In 1881 he was awarded a French patent for the first arc welding process. This used a carbon electrode to generate an arc to the workpiece. The process achieved relatively low temperatures and was not successful with steel. However it was widely used commercially, for welding lead plates to manufacture storage batteries. De Méritens produced his welding equipment with an enclosed hood and fume extraction pipe, to control the hazardous lead oxide fumes from the hot lead.
De Méritens' generators became popular for lighthouses. They bore a superficial resemblance to the earlier 'Alliance' machines, but gave a more even output current, advantageous for use with arc lamps, thanks to the use of a distributed rotor winding using ring-wound armatures, instead of individual bobbins. The photos show such a machine, with 5 rows of 8 horseshoe magnets attached to the frame via brass rails, and 5 armature rings, each having 16 coils.

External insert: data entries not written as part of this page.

Machine-learning estimates for materials that may not exist (not calculations).

According to ML-r²SCAN, a (011)-oriented surface of iron(III) phosphide in Pnma, No. 62 has a WF of 5.19 eV.
According to ML-r²SCAN, a (010)-oriented surface of LiY2CuSe4 in Pmc21, No. 26 has an IP of 5.30 eV.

Nd8CoGa3 [P6_3mc]; ML-r2SCAN meta-GGA; bulk modulus of elasticity: 48 GPa
KAuF4 [I4/mcm]; ML-r2SCAN meta-GGA; bulk modulus of elasticity: 27 GPa
SrZn2In2Ga6Ir2 [F-43m]; ML-r2SCAN meta-GGA; bulk modulus of elasticity: 87 GPa
AuCoGa [P-3m1]; ML-r2SCAN meta-GGA; bulk modulus of elasticity: 132 GPa
Zn3VS4 [P-43m]; ML-r2SCAN meta-GGA; bulk modulus of elasticity: 70 GPa
MoSb3C8N8H20F24 [P1]; ML-r2SCAN+rVV10; bulk modulus of elasticity: 18 GPa
Eu2Cu(SeO4)2(OH)4 [P2_1/c]; ML-r2SCAN meta-GGA; bulk modulus of elasticity: 61 GPa
BaLa5Mg6 [Cmmm]; ML-r2SCAN meta-GGA; bulk modulus of elasticity: 30 GPa
Rb2Ca3Si3O10 [C2/c]; ML-r2SCAN meta-GGA; bulk modulus of elasticity: 77 GPa
NdCoSiGeRh [P1]; ML-r2SCAN meta-GGA; bulk modulus of elasticity: 131 GPa
RbScSiTe7 [P-4m2]; ML-r2SCAN+rVV10; bulk modulus of elasticity: 21 GPa
Gd2PdSi2 [Pca2_1]; ML-r2SCAN meta-GGA; bulk modulus of elasticity: 96 GPa
FeNi2Si3 [Pnma]; ML-r2SCAN meta-GGA; bulk modulus of elasticity: 180 GPa
Ba4Ga6O13 [I-43m]; ML-r2SCAN+U+rVV10; bulk modulus of elasticity: 79 GPa
YAgS2 [R-3m]; ML-r2SCAN meta-GGA; bulk modulus of elasticity: 55 GPa
Na2Ca3B5O8(SO4)2(OH)2Cl [C2/c]; ML-r2SCAN meta-GGA; bulk modulus of elasticity: 68 GPa
BaCu4Al [Cmmm]; ML-r2SCAN meta-GGA; bulk modulus of elasticity: 73 GPa
Ba2SrP6Pd2PtO21 [P-1]; ML-r2SCAN+U+rVV10; bulk modulus of elasticity: 46 GPa
C12H14B4 [P-1]; ML-r2SCAN+rVV10; bulk modulus of elasticity: 17 GPa
Ti3NpC [Cmcm]; ML-r2SCAN meta-GGA; bulk modulus of elasticity: 113 GPa
Sm8CoGa3 [P6_3mc]; ML-r2SCAN meta-GGA; bulk modulus of elasticity: 53 GPa
Sc5AuIn4 [P4/mmm]; ML-r2SCAN meta-GGA; bulk modulus of elasticity: 78 GPa
Na3In2SnTe9 [P312]; ML-r2SCAN+rVV10; bulk modulus of elasticity: 21 GPa
CoCr3As6Pu2Se24 [P1]; ML-r2SCAN+U; bulk modulus of elasticity: 28 GPa
HgC4N3H5F2 [P21/m]; ML-r2SCAN+rVV10; bulk modulus of elasticity: 17 GPa
Mg2Rh6N [Fm-3m]; ML-r2SCAN meta-GGA; bulk modulus of elasticity: 207 GPa
Zr5Rh6Zn [Immm]; ML-r2SCAN meta-GGA; bulk modulus of elasticity: 173 GPa
Rb2Tl4Sn2GeS12 [P-1]; ML-r2SCAN+rVV10; bulk modulus of elasticity: 21 GPa
NiSb2O6 [C2/m]; ML-r2SCAN meta-GGA; bulk modulus of elasticity: 134 GPa
Ce3NbSn4Ru4 [P-62m]; ML-r2SCAN meta-GGA; bulk modulus of elasticity: 116 GPa
YAu3Ga2 [Imma]; ML-r2SCAN meta-GGA; bulk modulus of elasticity: 107 GPa
AlHf4N2Se [P-6m2]; ML-r2SCAN meta-GGA; bulk modulus of elasticity: 170 GPa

The rotor wheels were probably spoked brass or bronze castings, with the spokes covered by sheet metal discs to minimise windage.
"...French electrical engineer, M. De Meritens, under very distressing circumstances. It appears that, being in greatly reduced circumstances, and deeply in debt, he had gone with his wife to live in a small house in Pontoise, and did not even have sufficient money to pay for his furniture. On his failing to pay, the furniture was seized and sold by auction, and this appears to have so acted on his mind and that of his wife, who was thirty years his junior, that they both poisoned themselves. It is lamentable that a man so clever and well known should perish in such fashion.
The best-known invention made by M. De Meritens is his dynamo, and though one of the very first, if not the first dynamo of any practical value, he is still used at the present time, though only..." [More].
The Engineer's obituary writer was over-generous in his claim to priority. Nevertheless the generators did find an important niche in lighthouses, with two machines giving excellent long-term service at the Lizard Lighthouse in Cornwall.